Prompt: What is needed here is every line of the records that includes "Bader".

Record excerpts:
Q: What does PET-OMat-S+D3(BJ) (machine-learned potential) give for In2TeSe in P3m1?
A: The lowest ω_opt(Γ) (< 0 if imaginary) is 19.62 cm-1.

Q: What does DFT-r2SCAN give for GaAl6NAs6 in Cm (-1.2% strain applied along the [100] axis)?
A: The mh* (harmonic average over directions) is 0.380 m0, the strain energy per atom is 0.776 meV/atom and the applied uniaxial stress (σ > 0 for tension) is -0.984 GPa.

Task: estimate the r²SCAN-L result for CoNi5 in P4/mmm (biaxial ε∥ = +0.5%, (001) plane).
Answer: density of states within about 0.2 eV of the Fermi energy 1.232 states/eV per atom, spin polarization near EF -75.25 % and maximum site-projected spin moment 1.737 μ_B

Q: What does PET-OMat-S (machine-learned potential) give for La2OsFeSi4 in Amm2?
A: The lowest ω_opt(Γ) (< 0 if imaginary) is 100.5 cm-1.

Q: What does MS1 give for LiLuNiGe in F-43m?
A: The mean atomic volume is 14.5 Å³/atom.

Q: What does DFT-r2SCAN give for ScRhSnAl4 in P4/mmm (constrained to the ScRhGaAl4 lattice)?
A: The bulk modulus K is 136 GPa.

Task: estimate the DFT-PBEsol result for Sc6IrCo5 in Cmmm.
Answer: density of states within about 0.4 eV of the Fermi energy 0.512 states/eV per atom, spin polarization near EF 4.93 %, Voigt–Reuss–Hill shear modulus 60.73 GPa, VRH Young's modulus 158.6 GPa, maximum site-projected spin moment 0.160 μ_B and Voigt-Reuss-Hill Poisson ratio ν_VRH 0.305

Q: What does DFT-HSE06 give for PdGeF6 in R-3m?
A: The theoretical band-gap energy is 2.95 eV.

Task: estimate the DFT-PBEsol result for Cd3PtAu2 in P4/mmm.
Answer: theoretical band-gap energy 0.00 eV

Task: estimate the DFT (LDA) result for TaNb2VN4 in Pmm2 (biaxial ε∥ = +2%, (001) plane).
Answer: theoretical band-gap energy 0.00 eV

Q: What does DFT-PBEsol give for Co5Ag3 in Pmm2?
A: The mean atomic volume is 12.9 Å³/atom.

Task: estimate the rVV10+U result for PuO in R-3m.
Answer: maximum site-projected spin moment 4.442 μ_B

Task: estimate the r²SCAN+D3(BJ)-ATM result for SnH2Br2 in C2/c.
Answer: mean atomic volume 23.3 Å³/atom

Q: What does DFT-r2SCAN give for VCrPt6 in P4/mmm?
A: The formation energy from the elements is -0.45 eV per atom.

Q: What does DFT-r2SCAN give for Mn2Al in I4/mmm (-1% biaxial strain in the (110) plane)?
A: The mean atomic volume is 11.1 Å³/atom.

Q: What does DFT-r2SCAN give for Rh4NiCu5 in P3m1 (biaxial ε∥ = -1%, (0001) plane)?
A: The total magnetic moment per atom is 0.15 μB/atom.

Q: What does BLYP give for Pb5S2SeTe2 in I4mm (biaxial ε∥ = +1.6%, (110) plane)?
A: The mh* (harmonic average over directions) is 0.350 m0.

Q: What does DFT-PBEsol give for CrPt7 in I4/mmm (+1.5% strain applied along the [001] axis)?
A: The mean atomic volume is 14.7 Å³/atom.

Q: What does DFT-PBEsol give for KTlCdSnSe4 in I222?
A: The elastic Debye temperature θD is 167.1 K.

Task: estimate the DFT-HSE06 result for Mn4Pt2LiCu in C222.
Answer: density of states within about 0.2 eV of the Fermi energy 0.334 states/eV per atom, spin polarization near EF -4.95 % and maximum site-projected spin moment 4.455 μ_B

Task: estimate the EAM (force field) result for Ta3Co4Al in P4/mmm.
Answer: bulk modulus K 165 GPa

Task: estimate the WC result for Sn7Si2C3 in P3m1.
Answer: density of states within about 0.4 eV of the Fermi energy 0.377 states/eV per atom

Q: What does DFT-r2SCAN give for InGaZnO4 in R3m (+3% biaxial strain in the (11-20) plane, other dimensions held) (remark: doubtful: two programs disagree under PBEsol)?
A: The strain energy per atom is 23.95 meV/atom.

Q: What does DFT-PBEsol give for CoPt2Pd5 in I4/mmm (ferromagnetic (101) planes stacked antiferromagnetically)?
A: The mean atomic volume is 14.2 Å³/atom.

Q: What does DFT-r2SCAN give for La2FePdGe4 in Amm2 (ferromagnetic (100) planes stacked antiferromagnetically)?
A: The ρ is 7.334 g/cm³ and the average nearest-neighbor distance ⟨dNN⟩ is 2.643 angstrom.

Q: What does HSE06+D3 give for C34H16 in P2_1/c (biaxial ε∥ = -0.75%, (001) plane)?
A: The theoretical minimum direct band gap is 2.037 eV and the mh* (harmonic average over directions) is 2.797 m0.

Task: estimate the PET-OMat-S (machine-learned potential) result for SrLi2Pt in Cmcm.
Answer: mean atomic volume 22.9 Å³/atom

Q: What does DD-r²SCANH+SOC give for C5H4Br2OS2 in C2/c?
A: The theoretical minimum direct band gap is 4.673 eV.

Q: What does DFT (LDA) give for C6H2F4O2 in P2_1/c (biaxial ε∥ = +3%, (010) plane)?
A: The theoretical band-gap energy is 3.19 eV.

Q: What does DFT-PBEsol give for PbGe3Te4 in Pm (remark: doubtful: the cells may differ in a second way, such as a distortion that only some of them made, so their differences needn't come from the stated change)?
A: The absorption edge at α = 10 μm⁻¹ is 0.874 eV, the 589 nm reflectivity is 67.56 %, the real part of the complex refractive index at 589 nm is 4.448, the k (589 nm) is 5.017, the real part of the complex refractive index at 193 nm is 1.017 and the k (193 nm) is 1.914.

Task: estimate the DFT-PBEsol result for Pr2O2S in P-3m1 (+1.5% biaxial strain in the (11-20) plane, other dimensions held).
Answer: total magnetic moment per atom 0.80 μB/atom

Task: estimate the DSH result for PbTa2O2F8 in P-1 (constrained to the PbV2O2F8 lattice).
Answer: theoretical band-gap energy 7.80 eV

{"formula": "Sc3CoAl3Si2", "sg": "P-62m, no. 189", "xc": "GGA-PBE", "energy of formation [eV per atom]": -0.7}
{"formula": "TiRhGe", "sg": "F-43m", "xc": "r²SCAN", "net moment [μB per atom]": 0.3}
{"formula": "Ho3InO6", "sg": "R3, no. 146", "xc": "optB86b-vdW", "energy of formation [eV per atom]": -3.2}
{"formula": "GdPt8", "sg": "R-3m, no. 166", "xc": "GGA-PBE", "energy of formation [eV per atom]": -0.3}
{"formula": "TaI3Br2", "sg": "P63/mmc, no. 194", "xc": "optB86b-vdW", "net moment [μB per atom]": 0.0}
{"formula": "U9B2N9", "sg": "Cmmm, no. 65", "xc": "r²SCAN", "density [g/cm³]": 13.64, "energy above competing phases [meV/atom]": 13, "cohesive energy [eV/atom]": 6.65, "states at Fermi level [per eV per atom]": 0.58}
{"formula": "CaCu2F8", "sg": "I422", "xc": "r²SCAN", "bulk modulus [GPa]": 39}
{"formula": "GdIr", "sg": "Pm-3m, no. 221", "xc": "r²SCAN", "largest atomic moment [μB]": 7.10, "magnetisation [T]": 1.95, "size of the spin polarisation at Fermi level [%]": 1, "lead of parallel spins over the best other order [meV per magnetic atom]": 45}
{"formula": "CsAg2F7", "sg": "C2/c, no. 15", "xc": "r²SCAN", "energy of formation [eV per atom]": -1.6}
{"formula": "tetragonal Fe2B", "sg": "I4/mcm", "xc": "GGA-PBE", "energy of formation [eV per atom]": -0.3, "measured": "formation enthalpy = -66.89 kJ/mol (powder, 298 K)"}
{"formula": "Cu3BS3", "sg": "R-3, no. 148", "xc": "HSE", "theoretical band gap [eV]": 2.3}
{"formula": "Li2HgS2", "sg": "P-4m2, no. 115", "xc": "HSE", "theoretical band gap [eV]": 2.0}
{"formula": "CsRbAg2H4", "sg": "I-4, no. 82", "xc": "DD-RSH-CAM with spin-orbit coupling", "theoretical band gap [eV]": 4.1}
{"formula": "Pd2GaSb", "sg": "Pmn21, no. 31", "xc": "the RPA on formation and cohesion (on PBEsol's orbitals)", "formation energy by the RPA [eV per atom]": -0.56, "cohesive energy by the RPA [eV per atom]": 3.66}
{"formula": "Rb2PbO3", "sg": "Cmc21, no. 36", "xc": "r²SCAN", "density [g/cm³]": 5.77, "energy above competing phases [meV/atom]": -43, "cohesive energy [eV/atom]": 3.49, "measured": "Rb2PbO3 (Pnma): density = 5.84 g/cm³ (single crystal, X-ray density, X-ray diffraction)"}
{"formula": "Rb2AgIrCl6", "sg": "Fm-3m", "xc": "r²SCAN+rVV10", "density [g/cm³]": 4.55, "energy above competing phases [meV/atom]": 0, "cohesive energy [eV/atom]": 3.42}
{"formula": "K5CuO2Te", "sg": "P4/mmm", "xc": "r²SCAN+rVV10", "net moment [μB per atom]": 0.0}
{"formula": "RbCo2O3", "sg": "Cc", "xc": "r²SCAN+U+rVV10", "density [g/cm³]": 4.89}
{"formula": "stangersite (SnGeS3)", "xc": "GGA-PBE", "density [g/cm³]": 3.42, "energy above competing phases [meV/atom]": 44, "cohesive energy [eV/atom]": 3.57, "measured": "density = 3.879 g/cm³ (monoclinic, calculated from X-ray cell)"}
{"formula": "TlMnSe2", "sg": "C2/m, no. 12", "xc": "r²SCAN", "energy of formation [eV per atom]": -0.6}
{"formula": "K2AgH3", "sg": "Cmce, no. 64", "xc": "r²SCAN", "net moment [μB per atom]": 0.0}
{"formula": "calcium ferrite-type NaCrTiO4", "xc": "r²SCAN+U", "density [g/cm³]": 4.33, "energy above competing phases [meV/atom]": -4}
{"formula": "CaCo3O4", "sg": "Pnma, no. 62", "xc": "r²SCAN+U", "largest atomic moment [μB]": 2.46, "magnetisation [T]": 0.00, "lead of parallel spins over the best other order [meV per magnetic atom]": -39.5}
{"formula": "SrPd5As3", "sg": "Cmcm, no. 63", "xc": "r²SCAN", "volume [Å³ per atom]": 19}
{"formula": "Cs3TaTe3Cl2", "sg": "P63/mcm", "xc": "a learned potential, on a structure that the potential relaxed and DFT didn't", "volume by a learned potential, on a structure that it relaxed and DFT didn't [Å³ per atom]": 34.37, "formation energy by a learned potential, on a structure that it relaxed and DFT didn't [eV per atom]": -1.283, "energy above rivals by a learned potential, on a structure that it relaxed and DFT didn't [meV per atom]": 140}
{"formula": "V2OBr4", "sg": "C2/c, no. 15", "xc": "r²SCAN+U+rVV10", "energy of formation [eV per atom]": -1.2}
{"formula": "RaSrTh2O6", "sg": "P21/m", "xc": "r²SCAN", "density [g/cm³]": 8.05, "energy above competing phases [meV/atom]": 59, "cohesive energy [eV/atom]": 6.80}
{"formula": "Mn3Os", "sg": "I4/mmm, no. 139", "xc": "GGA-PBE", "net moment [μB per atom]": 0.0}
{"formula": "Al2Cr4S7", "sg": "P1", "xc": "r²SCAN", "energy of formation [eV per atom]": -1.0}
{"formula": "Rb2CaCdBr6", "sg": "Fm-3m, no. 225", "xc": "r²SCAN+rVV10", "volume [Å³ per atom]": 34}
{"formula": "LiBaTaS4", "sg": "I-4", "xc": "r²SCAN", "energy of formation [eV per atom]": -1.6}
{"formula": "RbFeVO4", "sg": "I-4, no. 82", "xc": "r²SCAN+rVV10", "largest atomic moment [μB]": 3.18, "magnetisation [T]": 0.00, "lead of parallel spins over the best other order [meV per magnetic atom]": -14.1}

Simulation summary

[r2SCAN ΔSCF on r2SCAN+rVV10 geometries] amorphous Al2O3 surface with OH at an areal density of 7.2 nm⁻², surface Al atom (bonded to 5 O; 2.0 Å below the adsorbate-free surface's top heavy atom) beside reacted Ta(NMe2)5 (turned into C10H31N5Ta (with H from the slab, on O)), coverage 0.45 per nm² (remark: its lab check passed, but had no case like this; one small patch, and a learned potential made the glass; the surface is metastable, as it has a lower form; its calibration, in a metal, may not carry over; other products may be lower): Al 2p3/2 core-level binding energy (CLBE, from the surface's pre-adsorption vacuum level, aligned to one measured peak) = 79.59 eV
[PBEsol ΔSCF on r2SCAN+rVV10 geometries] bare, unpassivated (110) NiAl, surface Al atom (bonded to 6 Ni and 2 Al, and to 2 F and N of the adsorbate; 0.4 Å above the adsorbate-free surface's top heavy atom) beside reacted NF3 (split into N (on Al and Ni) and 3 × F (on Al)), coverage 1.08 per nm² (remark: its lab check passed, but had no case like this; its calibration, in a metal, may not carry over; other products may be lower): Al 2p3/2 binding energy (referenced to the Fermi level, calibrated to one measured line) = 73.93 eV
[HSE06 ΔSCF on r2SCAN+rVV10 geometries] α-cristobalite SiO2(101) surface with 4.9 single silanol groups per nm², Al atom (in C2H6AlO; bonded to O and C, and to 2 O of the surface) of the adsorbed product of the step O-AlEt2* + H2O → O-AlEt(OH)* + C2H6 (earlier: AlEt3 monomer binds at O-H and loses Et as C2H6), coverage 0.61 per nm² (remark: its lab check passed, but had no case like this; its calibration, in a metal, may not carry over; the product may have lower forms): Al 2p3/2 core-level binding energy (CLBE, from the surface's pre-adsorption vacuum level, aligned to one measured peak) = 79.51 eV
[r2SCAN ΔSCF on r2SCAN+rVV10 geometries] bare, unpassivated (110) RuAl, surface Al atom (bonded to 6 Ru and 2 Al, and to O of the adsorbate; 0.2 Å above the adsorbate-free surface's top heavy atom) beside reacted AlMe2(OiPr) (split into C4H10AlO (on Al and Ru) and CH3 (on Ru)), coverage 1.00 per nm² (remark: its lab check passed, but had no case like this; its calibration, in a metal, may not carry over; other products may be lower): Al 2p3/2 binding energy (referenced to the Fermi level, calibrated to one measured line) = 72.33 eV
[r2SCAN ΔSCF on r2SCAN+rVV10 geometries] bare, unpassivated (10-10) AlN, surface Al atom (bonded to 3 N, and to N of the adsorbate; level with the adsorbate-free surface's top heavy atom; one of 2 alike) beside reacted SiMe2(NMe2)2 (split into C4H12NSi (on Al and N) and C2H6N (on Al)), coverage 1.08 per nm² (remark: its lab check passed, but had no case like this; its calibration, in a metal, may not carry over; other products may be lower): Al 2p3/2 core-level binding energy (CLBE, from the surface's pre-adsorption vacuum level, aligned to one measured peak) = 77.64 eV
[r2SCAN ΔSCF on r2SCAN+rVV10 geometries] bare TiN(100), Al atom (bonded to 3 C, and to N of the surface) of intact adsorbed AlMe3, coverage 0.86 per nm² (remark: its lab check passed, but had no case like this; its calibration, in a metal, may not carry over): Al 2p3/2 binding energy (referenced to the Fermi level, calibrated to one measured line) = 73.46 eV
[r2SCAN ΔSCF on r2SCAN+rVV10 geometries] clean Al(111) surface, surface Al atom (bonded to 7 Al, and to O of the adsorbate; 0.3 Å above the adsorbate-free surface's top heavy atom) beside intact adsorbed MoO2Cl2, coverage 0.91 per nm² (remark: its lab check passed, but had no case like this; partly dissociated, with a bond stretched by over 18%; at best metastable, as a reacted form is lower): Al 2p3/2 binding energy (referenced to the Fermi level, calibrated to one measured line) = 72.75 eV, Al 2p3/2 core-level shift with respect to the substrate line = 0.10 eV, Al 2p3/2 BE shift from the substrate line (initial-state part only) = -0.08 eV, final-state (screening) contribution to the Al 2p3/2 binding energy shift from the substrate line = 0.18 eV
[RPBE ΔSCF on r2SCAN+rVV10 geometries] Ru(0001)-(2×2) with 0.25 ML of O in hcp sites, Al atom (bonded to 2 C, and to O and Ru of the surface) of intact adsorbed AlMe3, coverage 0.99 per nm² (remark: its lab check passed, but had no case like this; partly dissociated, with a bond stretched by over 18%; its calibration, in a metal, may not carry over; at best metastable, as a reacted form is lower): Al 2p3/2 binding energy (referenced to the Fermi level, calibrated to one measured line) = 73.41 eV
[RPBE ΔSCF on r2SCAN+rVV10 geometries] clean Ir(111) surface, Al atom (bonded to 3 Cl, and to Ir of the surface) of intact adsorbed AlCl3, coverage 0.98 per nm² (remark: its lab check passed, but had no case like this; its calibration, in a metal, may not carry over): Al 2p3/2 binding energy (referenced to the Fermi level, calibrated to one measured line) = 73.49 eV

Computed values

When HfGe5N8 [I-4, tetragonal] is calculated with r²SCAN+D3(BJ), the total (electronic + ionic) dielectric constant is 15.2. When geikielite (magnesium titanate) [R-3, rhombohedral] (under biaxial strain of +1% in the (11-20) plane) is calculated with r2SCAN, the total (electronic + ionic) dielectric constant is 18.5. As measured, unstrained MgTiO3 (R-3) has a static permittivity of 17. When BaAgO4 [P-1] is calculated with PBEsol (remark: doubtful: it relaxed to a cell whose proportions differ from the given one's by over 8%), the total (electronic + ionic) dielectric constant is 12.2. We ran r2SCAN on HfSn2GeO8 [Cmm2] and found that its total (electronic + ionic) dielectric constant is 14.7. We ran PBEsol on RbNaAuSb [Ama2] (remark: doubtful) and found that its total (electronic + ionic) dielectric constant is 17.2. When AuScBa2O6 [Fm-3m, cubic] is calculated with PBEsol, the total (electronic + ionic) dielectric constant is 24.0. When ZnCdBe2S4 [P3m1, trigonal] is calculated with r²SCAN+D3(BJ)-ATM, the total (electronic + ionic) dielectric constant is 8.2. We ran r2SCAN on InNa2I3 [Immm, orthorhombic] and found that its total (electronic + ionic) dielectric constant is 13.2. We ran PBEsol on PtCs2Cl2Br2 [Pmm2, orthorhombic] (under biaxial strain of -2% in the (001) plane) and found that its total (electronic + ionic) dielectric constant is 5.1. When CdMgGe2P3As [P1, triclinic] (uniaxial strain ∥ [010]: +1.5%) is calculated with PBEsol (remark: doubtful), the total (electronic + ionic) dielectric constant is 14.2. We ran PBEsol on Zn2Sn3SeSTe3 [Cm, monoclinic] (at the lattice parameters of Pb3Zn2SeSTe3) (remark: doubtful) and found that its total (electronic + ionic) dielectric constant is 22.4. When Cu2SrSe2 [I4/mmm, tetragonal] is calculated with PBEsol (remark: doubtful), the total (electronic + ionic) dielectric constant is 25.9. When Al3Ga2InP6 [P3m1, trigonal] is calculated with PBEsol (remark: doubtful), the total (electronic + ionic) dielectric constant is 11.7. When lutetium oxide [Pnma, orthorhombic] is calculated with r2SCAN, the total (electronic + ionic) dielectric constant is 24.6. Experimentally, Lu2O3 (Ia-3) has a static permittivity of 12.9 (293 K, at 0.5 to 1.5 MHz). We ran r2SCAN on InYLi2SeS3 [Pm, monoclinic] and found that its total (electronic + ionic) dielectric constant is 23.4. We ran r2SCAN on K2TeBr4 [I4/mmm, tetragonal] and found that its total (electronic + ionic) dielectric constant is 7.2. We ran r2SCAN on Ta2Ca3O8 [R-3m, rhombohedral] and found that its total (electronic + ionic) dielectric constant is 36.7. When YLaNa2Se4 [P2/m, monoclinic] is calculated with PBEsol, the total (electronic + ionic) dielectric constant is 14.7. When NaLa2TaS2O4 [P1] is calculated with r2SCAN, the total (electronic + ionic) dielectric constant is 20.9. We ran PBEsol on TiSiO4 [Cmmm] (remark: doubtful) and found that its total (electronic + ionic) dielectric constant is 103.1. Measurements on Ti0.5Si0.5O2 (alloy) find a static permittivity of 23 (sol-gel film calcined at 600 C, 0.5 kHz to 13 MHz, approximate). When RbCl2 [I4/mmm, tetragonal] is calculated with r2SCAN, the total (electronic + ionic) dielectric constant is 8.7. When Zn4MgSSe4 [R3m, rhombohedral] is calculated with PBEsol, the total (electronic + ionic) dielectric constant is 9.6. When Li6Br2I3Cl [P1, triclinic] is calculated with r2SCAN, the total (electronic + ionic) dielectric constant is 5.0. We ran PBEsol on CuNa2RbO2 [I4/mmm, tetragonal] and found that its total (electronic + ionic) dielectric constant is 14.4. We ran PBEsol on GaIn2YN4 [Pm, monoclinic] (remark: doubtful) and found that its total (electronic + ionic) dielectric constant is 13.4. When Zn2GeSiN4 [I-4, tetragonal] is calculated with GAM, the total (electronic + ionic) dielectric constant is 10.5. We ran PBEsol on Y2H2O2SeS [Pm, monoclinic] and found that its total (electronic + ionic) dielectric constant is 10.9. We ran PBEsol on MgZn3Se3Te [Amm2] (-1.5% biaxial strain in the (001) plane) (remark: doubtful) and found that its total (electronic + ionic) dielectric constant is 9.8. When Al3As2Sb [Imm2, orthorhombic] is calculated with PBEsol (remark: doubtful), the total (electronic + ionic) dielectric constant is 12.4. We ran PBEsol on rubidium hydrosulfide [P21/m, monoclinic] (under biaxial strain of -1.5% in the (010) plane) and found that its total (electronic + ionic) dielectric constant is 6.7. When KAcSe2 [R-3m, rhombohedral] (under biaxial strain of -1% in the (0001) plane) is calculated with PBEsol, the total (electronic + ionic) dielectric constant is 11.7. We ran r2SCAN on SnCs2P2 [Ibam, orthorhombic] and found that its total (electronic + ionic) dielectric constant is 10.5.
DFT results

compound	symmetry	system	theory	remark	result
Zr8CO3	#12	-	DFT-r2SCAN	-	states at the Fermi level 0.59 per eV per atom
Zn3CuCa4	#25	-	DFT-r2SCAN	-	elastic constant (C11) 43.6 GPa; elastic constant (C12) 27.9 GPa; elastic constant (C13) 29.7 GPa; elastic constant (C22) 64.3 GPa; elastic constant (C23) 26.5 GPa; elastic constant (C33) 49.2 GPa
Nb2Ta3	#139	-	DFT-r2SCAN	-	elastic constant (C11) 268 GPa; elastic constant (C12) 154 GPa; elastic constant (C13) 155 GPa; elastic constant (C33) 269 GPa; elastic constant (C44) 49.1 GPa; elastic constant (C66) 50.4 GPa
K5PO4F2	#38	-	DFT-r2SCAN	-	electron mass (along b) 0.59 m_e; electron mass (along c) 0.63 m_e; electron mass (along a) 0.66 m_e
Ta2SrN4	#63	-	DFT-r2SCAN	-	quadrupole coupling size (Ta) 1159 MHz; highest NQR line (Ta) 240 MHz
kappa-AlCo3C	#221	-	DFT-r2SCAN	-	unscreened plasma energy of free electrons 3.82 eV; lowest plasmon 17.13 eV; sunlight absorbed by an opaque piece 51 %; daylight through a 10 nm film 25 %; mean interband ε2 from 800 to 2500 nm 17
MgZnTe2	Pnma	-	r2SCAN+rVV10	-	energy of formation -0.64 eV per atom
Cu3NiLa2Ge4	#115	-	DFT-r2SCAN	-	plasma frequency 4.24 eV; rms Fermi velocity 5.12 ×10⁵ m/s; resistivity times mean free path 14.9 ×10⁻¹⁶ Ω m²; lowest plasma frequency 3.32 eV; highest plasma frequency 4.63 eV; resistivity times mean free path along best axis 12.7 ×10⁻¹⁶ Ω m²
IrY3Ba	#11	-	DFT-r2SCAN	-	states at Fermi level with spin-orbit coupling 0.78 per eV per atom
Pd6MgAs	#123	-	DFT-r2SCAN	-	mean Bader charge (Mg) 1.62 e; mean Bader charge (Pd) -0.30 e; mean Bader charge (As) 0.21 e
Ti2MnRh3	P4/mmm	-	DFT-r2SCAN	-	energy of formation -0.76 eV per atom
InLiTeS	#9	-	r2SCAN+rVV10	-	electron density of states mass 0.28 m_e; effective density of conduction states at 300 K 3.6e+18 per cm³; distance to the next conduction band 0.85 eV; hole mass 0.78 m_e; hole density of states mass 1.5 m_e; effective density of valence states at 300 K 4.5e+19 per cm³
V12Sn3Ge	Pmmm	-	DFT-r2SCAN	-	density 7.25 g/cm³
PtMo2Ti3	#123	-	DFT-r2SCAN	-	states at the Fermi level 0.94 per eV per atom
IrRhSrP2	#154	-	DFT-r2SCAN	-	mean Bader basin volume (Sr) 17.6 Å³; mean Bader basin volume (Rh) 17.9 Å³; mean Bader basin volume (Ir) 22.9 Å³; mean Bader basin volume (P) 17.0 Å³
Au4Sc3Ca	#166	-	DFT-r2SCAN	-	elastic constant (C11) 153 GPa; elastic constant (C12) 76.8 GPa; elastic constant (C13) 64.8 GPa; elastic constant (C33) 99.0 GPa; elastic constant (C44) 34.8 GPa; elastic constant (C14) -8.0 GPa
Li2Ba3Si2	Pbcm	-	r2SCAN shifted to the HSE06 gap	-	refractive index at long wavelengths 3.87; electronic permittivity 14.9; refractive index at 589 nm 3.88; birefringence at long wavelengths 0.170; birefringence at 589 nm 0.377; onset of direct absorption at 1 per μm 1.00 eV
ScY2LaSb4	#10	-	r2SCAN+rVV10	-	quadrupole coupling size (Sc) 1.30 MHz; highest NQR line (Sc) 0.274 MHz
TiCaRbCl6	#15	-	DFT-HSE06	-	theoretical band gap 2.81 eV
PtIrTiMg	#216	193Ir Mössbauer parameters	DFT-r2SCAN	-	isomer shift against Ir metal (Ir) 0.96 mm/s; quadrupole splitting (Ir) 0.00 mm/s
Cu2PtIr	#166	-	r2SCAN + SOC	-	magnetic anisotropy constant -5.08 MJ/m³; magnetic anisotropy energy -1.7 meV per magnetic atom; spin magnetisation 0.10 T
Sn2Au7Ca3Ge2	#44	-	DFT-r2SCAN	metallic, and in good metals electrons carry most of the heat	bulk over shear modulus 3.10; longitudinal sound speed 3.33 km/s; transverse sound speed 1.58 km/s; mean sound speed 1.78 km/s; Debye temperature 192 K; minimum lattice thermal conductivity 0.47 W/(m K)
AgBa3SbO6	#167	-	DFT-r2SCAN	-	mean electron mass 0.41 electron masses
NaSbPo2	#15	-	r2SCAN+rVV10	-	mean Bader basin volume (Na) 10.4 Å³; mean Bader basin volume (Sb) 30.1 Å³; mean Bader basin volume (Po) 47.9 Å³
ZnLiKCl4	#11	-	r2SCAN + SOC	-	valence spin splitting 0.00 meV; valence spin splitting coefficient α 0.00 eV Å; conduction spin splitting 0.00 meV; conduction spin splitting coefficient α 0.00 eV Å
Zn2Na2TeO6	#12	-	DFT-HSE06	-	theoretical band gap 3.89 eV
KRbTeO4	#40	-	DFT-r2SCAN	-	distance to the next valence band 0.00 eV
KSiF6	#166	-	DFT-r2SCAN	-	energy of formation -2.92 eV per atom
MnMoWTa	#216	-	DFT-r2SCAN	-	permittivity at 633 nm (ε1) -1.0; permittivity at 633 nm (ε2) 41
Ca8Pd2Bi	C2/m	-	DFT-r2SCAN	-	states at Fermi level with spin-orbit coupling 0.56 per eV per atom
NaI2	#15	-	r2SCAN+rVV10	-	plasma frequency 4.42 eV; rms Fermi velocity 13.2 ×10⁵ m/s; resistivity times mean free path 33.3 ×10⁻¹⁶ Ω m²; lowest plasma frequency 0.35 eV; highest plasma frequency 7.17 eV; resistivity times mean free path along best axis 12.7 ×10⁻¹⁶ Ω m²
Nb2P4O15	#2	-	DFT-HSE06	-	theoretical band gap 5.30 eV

Solution to the problem:
Pd6MgAs	#123	-	DFT-r2SCAN	-	mean Bader charge (Mg) 1.62 e; mean Bader charge (Pd) -0.30 e; mean Bader charge (As) 0.21 e
IrRhSrP2	#154	-	DFT-r2SCAN	-	mean Bader basin volume (Sr) 17.6 Å³; mean Bader basin volume (Rh) 17.9 Å³; mean Bader basin volume (Ir) 22.9 Å³; mean Bader basin volume (P) 17.0 Å³
NaSbPo2	#15	-	r2SCAN+rVV10	-	mean Bader basin volume (Na) 10.4 Å³; mean Bader basin volume (Sb) 30.1 Å³; mean Bader basin volume (Po) 47.9 Å³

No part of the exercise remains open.